I decided to tackle the bubble mold again, this time with green aventurine powder I had a lot of but seldom used. Once I melted it in, I remembered why. What I'd hoped would be a little drinking glass ended up far too big for that. While I was still shaping it on the pipe, I hit the bottom on the furnace door and had to spend the next five minutes getting myself out of trouble. By the time I was on the punty, half the bubbles had disappeared and it was clear that this aventurine wasn't going to sparkle.

Tempted to chuck it, I put it in the annealer instead.

It took a lot of grinding to get the thing to stand up straight. I took it home, still hating it. There was a clear patch, from where I'd cut the bottom off after going into the mold, a necessary step. I found some lime green nail polish at the grocery store and reached down into the bottom to paint over the blank spot. Having done this, I knew I could never sell it. I'd have to toss it or keep it.

I carried it up to the Window Sill of Judgment. There, it became clear that the bottom needed more grinding. I packed it up again and brought it back to the classroom the following Sunday. 

CP came over to see what I had. He liked it. "It looks like a watermelon," he said. "It was supposed to be a drinking glass," I replied. But now, because it was a green watermelon, I liked it. I took it home to live in the keeper section of the holding shelf. 





Back to the 98-degree day: Not to be outdone, I tried the same color with the bubble mold again. I lost control, and half the bubbles, later in the process. When it doubt, spin it out.



This one had a bald patch too. I put the nail polish on the underside this time. The bowl lives with the rest of the floppies, barely fitting onto the crammed shelf. It will become a planter when the cuttings I've made at work sprout roots.


One of the Sunday afternoon classmates was giving out Iron Maiden rod. At the end of the night, now that it was a cool 93 degrees, I had about 15 minutes to make a quick cup. If I'd had more time and more courage, I'd have blown it thinner. Tonight was obviously not the night for finesse.

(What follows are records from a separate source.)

[HSE06 (relaxed in HSE06)] amorphous In2O3 containing an O_i defect (remark: a learned potential made the glass; not checked against measurements, and a related check on crystals missed): standard deviation over sites of the Fermi level at which charge states 0 and -2 have equal formation energy = 0.28 eV, standard deviation over sites of the Fermi level at which charge states 0 and -1 have equal formation energy = 0.38 eV, standard deviation over sites of the Fermi level at which charge states -1 and -2 have equal formation energy = 0.22 eV, width (standard deviation) of the distribution over sites of VBM-referenced (0/-2) transition levels = 0.32 eV, width (standard deviation) of the distribution over sites of VBM-referenced (0/-1) transition levels = 0.41 eV, width (standard deviation) of the distribution over sites of VBM-referenced (-1/-2) transition levels = 0.26 eV
[r²SCAN] amorphous indium gallium zinc oxide (In:Ga:Zn = 1:3:6 in atomic ratio) with interstitial hydrogen (remark: a learned potential made the glass; not checked against measurements; the RPA puts such levels lower in energy): RMS deviation of the transition level E(+1/-1) from its site average (only the hydride considered at q = -1) = 0.18 eV
[r²SCAN] H at an O vacancy site in amorphous Ga Zn oxide with Ga and Zn in the atomic ratio 2:1 (remark: a learned potential made the glass; not checked against measurements; the RPA puts such levels lower in energy; some of its traps are shallow in r2SCAN, and may ionise in a larger cell): standard deviation over sites of the Fermi level at which charge states +1 and -1 have equal formation energy = 0.26 eV, std. dev. of ε(+1/-1) across sites, each charge state taken after any hop to lower energy = 0.24 eV
[HISS] substitutional Cl at the O site in a-InGaZnO with In:Ga:Zn = 4:2:3 (remark: a learned potential made the glass; not checked against measurements; some of its traps are shallow in r2SCAN, and may ionise in a larger cell): standard deviation over sites of the Fermi level at which charge states +1 and -1 have equal formation energy = 0.25 eV
[HSE] substitutional F at the O site in a-InGaZnO with In:Ga:Zn = 3:1:2 (remark: a learned potential made the glass; not checked against measurements; some sites trap no further electrons; some of its traps are shallow in r2SCAN, and may ionise in a larger cell): standard deviation over sites of the Fermi level at which charge states +1 and -1 have equal formation energy = 0.32 eV
[HISS] an O vacancy in amorphous In-Zn oxide (In:Zn = 2:1) (remark: a learned potential made the glass; not checked against measurements; leaves out sites that trap nothing; some of its traps are shallow in r2SCAN, and may ionise in a larger cell): standard deviation over sites of the Fermi level at which charge states +2 and 0 have equal formation energy = 0.37 eV, std. dev. of ε(+2/0) across sites, each charge state taken after any hop to lower energy = 0.37 eV, site-to-site standard deviation of the ε(+2/0) charge-transition level, both charge states at the same site = 0.42 eV
[DD-PBE0] hydrogen-occupied oxygen vacancy (one H) in a-In-Ga-Zn-O, metal atomic ratio In:Ga:Zn = 1:1:2 (remark: a learned potential made the glass; not checked against measurements; some of its traps are shallow in r2SCAN, and may ionise in a larger cell): standard deviation over sites of the Fermi level at which charge states +1 and -1 have equal formation energy = 0.26 eV, std. dev. of ε(+1/-1) across sites, each charge state taken after any hop to lower energy = 0.29 eV
[HSE06 (relaxed in HSE06)] nitrogen substituting for oxygen in amorphous indium zinc oxide with In:Zn = 1:3 (remark: a learned potential made the glass; not checked against measurements, and a related check on crystals missed): standard deviation over sites of the Fermi level at which charge states +1 and -1 have equal formation energy = 0.32 eV, standard deviation over sites of the Fermi level at which charge states +1 and 0 have equal formation energy = 0.42 eV, standard deviation over sites of the Fermi level at which charge states 0 and -1 have equal formation energy = 0.28 eV, width (standard deviation) of the distribution over sites of VBM-referenced (+1/-1) transition levels = 0.33 eV, width (standard deviation) of the distribution over sites of VBM-referenced (+1/0) transition levels = 0.43 eV, width (standard deviation) of the distribution over sites of VBM-referenced (0/-1) transition levels = 0.29 eV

It's an intriguing set of colors, but it's also $90 for a kilogram rod. As Murano said the following week after he tried it too and I told him how much it cost, "It's nice. But not that nice."  I wouldn't say no to another chunk of it, though.

*****

Jack went to an antiquarian book fair in Manhattan. He texted me a photo, captioned "A book on glass for just $6850."

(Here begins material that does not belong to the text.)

According to SevenNet-l3i5 (machine-learned potential), Mn5Ge3 (I4/mcm) (remark: without LO-TO splitting) has a highest optical phonon frequency at Γ of 346 cm^-1.

According to SevenNet-l3i5 (machine-learned potential), HgMoO₄ (mercury molybdenum oxide) (#13) (remark: without LO-TO splitting) has a highest optical phonon frequency at Γ of 824 cm^-1.

At the PET-OMat-S (machine-learned potential) level, Mn2Fe3Pt2Ni3 (P4/mmm) (remark: not the ground state; without LO-TO splitting) shows a highest optical phonon frequency at Γ of 257 cm^-1.

According to SevenNet-0 (machine-learned potential), Pb₅SSe₄ (#71) (remark: without LO-TO splitting) has a highest optical phonon frequency at Γ of 175 cm^-1.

Feeling snarky, I grabbed a paperback off a pile of books he'd been reading and set it on top of a threaded cup, now a soap dish, that I made in my first year. "A book on glass for free," I texted back.


Sometimes has been making mushrooms to sell. She's good at selling her work. She draws people in with the mushrooms and they buy her bigger pieces too.

I asked her if she could make me a couple of mushrooms. She did. I put one in the jade plant in my kitchen.


The other one went to live in the classmate collection. That's All The Glass' fused glass sheet the mushroom is sitting on.


*****

Some ideas come to me as I'm falling asleep or waking up. Setting out three spirals of frit was one of those ideas.


Once again, the shape was secondary. The reducing purple reacted with the white frit again, turning it a shiny bronze.




I spent the rest of that Sunday working on two more color verbs. The first was "Green Distract." Lately I've been swinging the top when it breaks unevenly off the pipe and I don't have a specific shape in mind anyway. If I'd had the guts and the skill, I'd have put a handle on this and made it a pitcher. But it curves in for a good hand-hold as it is.





Murano was making a low bowl, a shape that is stressfully difficult. Staying well out of his way, I made my last piece entirely at the furnace, which doesn't give as even a heat as the glory hole does. I got a thick vase, "Moss Green Creep," that is flirting with rejection as it sits on the Window Sill of Judgment.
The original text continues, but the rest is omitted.